The first standalone release of the songs from Giles, Giles & Fripp’s 1968 debut album, now with spoken word sections removed. While 1967 is rightly remembered for an abundance of classic albums, there were also quieter debut LPs emerging, signalling popular music’s imminent changes to a more rock-oriented, musician-centred approach. It was also the year that Robert Fripp applied for a ‘singing organist’ role advertised by brothers Peter and Michael Giles, despite having no experience either as a singer or organist.
Experiencing a few challenges and disappointments on the way, the year was an exciting one for the trio, who recorded a series of demo tapes which eventually led to them being offered a record deal with Decca Records.
In 1968, “The Cheerful Insanity Of Giles, Giles & Fripp” album was released, bringing a mix of folk and psychedelic pop interspersed with Goon-ish humour, a slightly confusing cocktail of seriousness and comedy but nonetheless an album showing some beautiful harmonies and fine guitar playing.
“The Cheerful Insanity Of Giles, Giles And Fripp” might not have made waves when it landed in 1968, but it’s since become a cult curiosity for anyone tracking the tangled roots of King Crimson. The trio of Michael Giles, Peter Giles and Robert Fripp wove a quilt of psych, chamber folk, jazz daftness and classical eccentricity, within a spoken-word skit framing device (a la ‘The Saga Of Rodney Toady’, ‘Just George’). It’s less a precursor to “In The Court Of The Crimson King” than a sidelong step into the British art-pop twilight zone, with Fripp still years away from his feedback-drenched grandeur. Though it reportedly sold only 500 copies at first, reissues with bonus demos and singles have helped rescue it from obscurity, especially the 2001 Brondesbury Tapes, capturing home-recorded sketches that fill in the backstory.
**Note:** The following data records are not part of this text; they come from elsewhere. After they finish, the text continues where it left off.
Relaxed structures: Pnma LaRhO3(001) on P-4m2 InGaP2(100) [zincblende (110)]

1 cell of LaRhO3(001) on 2 of InGaP2(100), with [100] along [001]; the film is strained by +1.1% and −0.2% in the plane and −0.5% along its normal. The learned potential PET-MAD placed the film on the substrate, for up to three pairs of terminations. DFT then relaxed up to 6 Å on each side of the interface, with the rest of the substrate held and the rest of the film rigid, and the same atoms of each slab alone.

The interface (12 Ga, 12 In, 16 La, 48 O, 24 P and 16 Rh atoms), relaxed in r2SCAN+rVV10:
128
Lattice="0 5.7092 0 -7.9693 0 0 0 0 57.6" pbc="T T F"
P -5.983 3.951 6.59
P -1.998 3.951 6.59
In -3.991 5.305 7.156
In -0.006 5.305 7.156
P -7.968 1.534 8.729
P -3.984 1.534 8.729
Ga -5.975 2.845 8.7
Ga -1.99 2.845 8.7
P -5.978 4.134 10.729
P -1.993 4.134 10.729
In -7.968 5.697 10.761
In -3.984 5.697 10.761
P -3.985 1.548 12.73
P 0 1.548 12.73
Ga -5.977 2.855 12.73
Ga -1.992 2.855 12.73
In -3.985 0 14.723
In 0 0 14.723
P -5.977 4.161 14.723
P -1.992 4.161 14.723
P -3.985 1.548 16.715
P 0 1.548 16.715
Ga -5.977 2.855 16.715
Ga -1.992 2.855 16.715
In -3.985 0 18.707
In 0 0 18.707
P -5.977 4.161 18.707
P -1.992 4.161 18.707
P -3.985 1.548 20.7
P 0 1.548 20.7
Ga -5.977 2.855 20.7
Ga -1.992 2.855 20.7
In -3.985 0 22.692
In 0 0 22.692
P -5.977 4.161 22.692
P -1.992 4.161 22.692
Ga -6.025 2.778 24.597
P -3.962 1.585 24.689
Ga -1.948 2.87 24.682
P -0.027 1.471 24.781
P -6.008 4.226 26.424
In -4.016 5.655 26.604
P -2.003 4.183 26.689
In -7.966 5.682 26.939
Ga -2.031 2.601 28.438
Ga -5.714 3.017 28.351
P -4.055 1.387 28.683
P -7.778 1.798 28.696
O -4.834 4.042 29.689
O -0.055 4.365 29.924
O -2.214 2.818 30.35
Rh -4.261 2.461 30.834
Rh -0.169 2.571 30.875
La -2.188 5.133 30.933
La -6.303 5.562 30.866
O -6.19 2.272 31.457
O -3.744 0.822 32.005
O -0.627 0.82 31.981
O -3.837 3.712 32.515
O -0.643 3.7 32.6
O -6.214 5.229 33.163
La -2.24 2.218 33.556
Rh -4.209 5.377 33.65
Rh -0.25 5.382 33.666
La -6.216 2.855 33.756
O -2.23 5.522 34.18
O -7.818 1.396 34.726
O -4.605 1.394 34.719
O -7.809 4.244 35.332
O -4.612 4.254 35.341
O -2.237 2.647 35.882
La -6.218 0.025 36.309
Rh -4.232 2.527 36.4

For all its lack of commercial success, the album has been reissued on several occasions – though never in an edition that focuses purely on the songs. For this updated 2025 remaster, the somewhat dated spoken word/humourous interludes have been removed which has allowed for the songs to flow as an album revealing it as a charming, sometimes whimsical example of late British psychedelic music.
New 2025 remaster by David Singleton.